[What the task requires]
Every line in the data below that includes "PBEsol" belongs in the answer, copied as it stands.

(Items from a data source)

◆ ◆ ◆

Task: estimate the HISS result for Ti3Ir2AuGa2Al [Amm2].
Answer: volume per atom 15.2 Å3/atom

Task: estimate the rVV10 result for ScNi₄Au [#216].
Answer: volume per atom 13.3 Å3/atom

Task: estimate the PET-OMAD-S (machine-learned potential) result for K2NiF4-type Ba₂SnO₄ (uniaxially strained by -0.5% along [001]).
Answer: volume per atom 16.2 Å3/atom
Experiment gives unstrained Ba2SnO4 (I4/mmm) a volume of 16.17 Å³/atom (diffraction).

Task: estimate the r2SCAN result for ScAgSe2 [C2/m].
Answer: volume per atom 21.8 Å3/atom

Q: What does HSE06 give for TiWP2 [P-3m1]?
A: The volume per atom is 14.4 Å3/atom.

Task: estimate the rMS-RPBEl result for Ta3N [P-6m2].
Answer: volume per atom 14.7 Å3/atom

Q: What does PET-OMat-S (machine-learned potential) give for Cs2Al2As2S [C2/m] (at 4 GPa)?
A: The volume per atom is 27.0 Å3/atom.

Q: What does LDA give for SnCl2 [C2/m] (-1.2% biaxial strain in the (100) plane)?
A: The volume per atom is 25.0 Å3/atom.
In experiments on unstrained SnCl2 (Pnma), the volume is 26.49 Å³/atom (diffraction).

Q: What does SevenNet-0 (machine-learned potential) give for PdZn₂ [#164]?
A: The volume per atom is 15.1 Å3/atom.

Q: What does HSE12s give for NbZrCGe [#187]?
A: The volume per atom is 15.1 Å3/atom.

Task: estimate the LDA result for CBrN [#59] (pressurized to 8 GPa).
Answer: volume per atom 14.5 Å3/atom

Q: What does HSE03 give for Mn7Al2 [P-3m1] (remark: doubtful)?
A: The volume per atom is 16.6 Å3/atom.

Q: What does r2SCAN give for BaZn [#166]?
A: The volume per atom is 40.4 Å3/atom.

Task: estimate the WC result for HfFe4Pd [F-43m].
Answer: volume per atom 12.9 Å3/atom

Q: What does PBEsol give for ordered LiIn₀.₅Al₀.₅Te₂ [#82]?
A: The volume per atom is 30.9 Å3/atom.

Task: estimate the r2SCAN+D4 result for Al3P2N [P-4m2].
Answer: volume per atom 16.3 Å3/atom

Task: estimate the HSE03 result for ZrNb₃C₃ [#160] (pressurized to 4.5 GPa).
Answer: volume per atom 12.6 Å3/atom

Task: estimate the PET-OMat-S (machine-learned potential) result for InGa₂BSb₃P [#8] (biaxially strained by +1% in the (010) plane).
Answer: volume per atom 26.4 Å3/atom

Task: estimate the r2SCAN result for AuZn [#141].
Answer: volume per atom 15.6 Å3/atom
Measurements on AuZn (Pm-3m) find a volume of 15.48 Å³/atom (diffraction).

Task: estimate the LDA result for BaSrAsI [#160] (biaxially strained by -1.6% in the (112̄0) plane).
Answer: volume per atom 35.2 Å3/atom

Q: What does TPSS give for ZrSb2 [P4/nmm]?
A: The volume per atom is 24.4 Å3/atom.
In experiments on ZrSb2 (Pnnm), the volume is 24.13 Å³/atom (diffraction).

Task: estimate the PBEsol result for NaCaLaBr₆ [#143].
Answer: volume per atom 27.1 Å3/atom

Q: What does PBEsol give for ZrIrAuAl [#216]?
A: The volume per atom is 16.7 Å3/atom.

Task: estimate the LDA result for LaSbO₄ [#88].
Answer: volume per atom 13.7 Å3/atom

Q: What does PBEsol give for Mg₂SiO₄ [#36] (pressurized to 5 GPa)?
A: The volume per atom is 8.5 Å3/atom.
As measured, Mg2SiO4 (Pnma) at ambient pressure has a volume of 10.36 Å³/atom (295 K, diffraction).

Q: What does HSE03 give for Sr5CaAg4Hg2 [C2/m]?
A: The volume per atom is 30.7 Å3/atom.

Q: What does optB86b-vdW give for A15 Nb₃Sb?
A: The volume per atom is 18.3 Å3/atom.
When it is measured, the volume is 18.24 Å³/atom (diffraction).

Q: What does r2SCAN+D3(BJ)-ATM+SOC give for Mg₄PtCu [#97]?
A: The volume per atom is 17.8 Å3/atom.

Q: What does HSE06 give for Al₃BN₂P₂ [#115] (biaxially strained by +0.8% in the (001) plane)?
A: The volume per atom is 12.9 Å3/atom.

Q: What does optB88-vdW give for Cs2NaTaSe4 [I-42m]?
A: The volume per atom is 35.4 Å3/atom.

Q: What does r2SCAN+SOC give for MgPtCu₂ [#123]?
A: The volume per atom is 13.5 Å3/atom.

Q: What does r2SCAN give for Zr₆CuAg [#200]?
A: The volume per atom is 20.7 Å3/atom.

◆ ◆ ◆

[Task solution]
Q: What does PBEsol give for ordered LiIn₀.₅Al₀.₅Te₂ [#82]?
Task: estimate the PBEsol result for NaCaLaBr₆ [#143].
Q: What does PBEsol give for ZrIrAuAl [#216]?
Q: What does PBEsol give for Mg₂SiO₄ [#36] (pressurized to 5 GPa)?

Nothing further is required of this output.